Wednesday, 29 June 2022

TRAFIG Synthesis Report \ Understand the needs of displaced people and identify solutions that last

Across the world, 16 million refugees and an unknown number of internally displaced persons (IDPs) experience long-lasting conditions of economic precarity, marginalization, rightlessness and future uncertainty. Their needs and preferences are widely ignored. The EU-funded project TRAFIG (Transnational Figurations of Displacement) investigated such protracted displacement situations and developed alternative solutions that are tailored to the capacities of displaced persons. In a “Synthesis Report” TRAFIG presents its final findings. Policy recommendations are presented in a “Policy Handbook”.

Research countries of the TRAFIG project. Map: TRAFIG \ BICC

“To address the problems of protracted displacement we need to better understand the factors shaping these difficult situations for refugees and IDPs. People must then stand at the heart of states’ responses”, Benjamin Etzold, coordinator of TRAFIG explains. The findings of TRAFIG’s empirical study in the Democratic Republic of the Congo (DRC), Ethiopia, Tanzania, Jordan, Pakistan, Greece, Italy and Germany show that besides humanitarian aid and protection also the relations between displaced people and hosts, as well as economic dynamics and political turbulences are of high importance for the living conditions of displaced people.

The results of the project clearly show the importance of refugees’ everyday interactions and livelihoods as well as networks and movements, the project coordinator concludes: “While they are not a panacea for all challenges, people's own connections are an essential resource for sustainable and long-term solutions to their precarious situation. They must not be ignored in policy responses to protracted displacement.” As the key message of TRAFIG’s “Synthesis Report” Benjamin Etzold phrases: “Understanding the needs and the local, translocal and transnational ties of displaced people is the foundation for finding solutions that last.”

Additionally, the TRAFIG policy handbook “Strengthening policy responses to protracted displacement” emphasises 10 key takeaways and respective recommendations from the empirical work including 3,000 interviews in 11 countries in Africa, Middle East and Europe. Among them the researchers give the following policy recommendations:

\         Address displacement proactively: Stakeholders must break with the common misconception that non-action and the containment of displaced persons can solve anything. Policymakers need to proactively address the situation of both displaced persons and receiving societies.

\         Provide solutions, not deterrence: The aim of regional and national laws, policies, and practices in relation to migration must be to secure fundamental rights and provide long-term solutions for displaced persons, not to deter them.

\         Ratify and apply existing frameworks: To avoid negative consequences of displacement like marginalisation and precarity, it is first and foremost necessary for states to ratify and apply global international protection conventions, and to collaborate in the spirit of the Global Compact for Refugees.
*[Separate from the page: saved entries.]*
Calculated properties

C in Fd-3m, -1.2% uniaxial strain along [111] / DFT-PBEsol / elastic strain energy 3.256 meV/atom / axial stress under uniaxial loading (tensile positive) -15.04 GPa
Ru2Y2Zn in Immm, shear strain of +2.4% between the [010] and [100] directions / PET-MAD-S 1.6 (machine-learned potential) / elastic strain energy 1.567 meV/atom / τ 1.051 GPa
CaCl2N2 in C2/m, (001) in-plane biaxial strain of +1.6% / vdW-DF-cx / elastic strain energy 1.389 meV/atom / average in-plane stress (tensile positive) 0.558 GPa
Ti3MoIr2 in Cmmm, +1% biaxial strain in the (001) plane, other dimensions held / MACE-MPA-0 (machine-learned potential) / elastic strain energy 4.026 meV/atom / average in-plane stress (tensile positive) 4.168 GPa
α′-Ag3In, shear strain of +2.25% between the [001] and [110] directions / HISS (remark: doubtful) / elastic strain energy 1.616 meV/atom
stannite CdCu2Se4Sn, uniaxial strain ε = +3% along [001] / DFT-r2SCAN / elastic strain energy 2.554 meV/atom / axial stress under uniaxial loading (tensile positive) 1.164 GPa
Cs2MgI2Cl2 in I4/mmm, -0.75% uniaxial strain along [100] / SCAN+rVV10 / elastic strain energy 0.179 meV/atom / axial stress under uniaxial loading (tensile positive) -0.176 GPa
B3 BeTe, shear strain of +2.25% between the [110] and [001] directions / DFT-r2SCAN / elastic strain energy 1.866 meV/atom / τ 1.169 GPa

\         Strengthen refugees’ connections: Programmes should support refugees in maintaining and expanding their networks, whether they be formal or informal, personal or institutional – and local, national or transnational.

You will find TRAFIG Synthesis Report as pdf at

and TRAFIG Policy Handbook (pdf) at: TRAFIG-policy-handbook-web.pdf

All findings were published in the framework of the EU-funded Horizon 2020 research project “Transnational Figurations of Displacement” (TRAFIG) which investigates long-lasting displacement situations at multiple sites in Asia, Africa and Europe and analyses options to improve displaced people’s lives. To read more about the EU-funded Horizon 2020 project TRAFIG, click here.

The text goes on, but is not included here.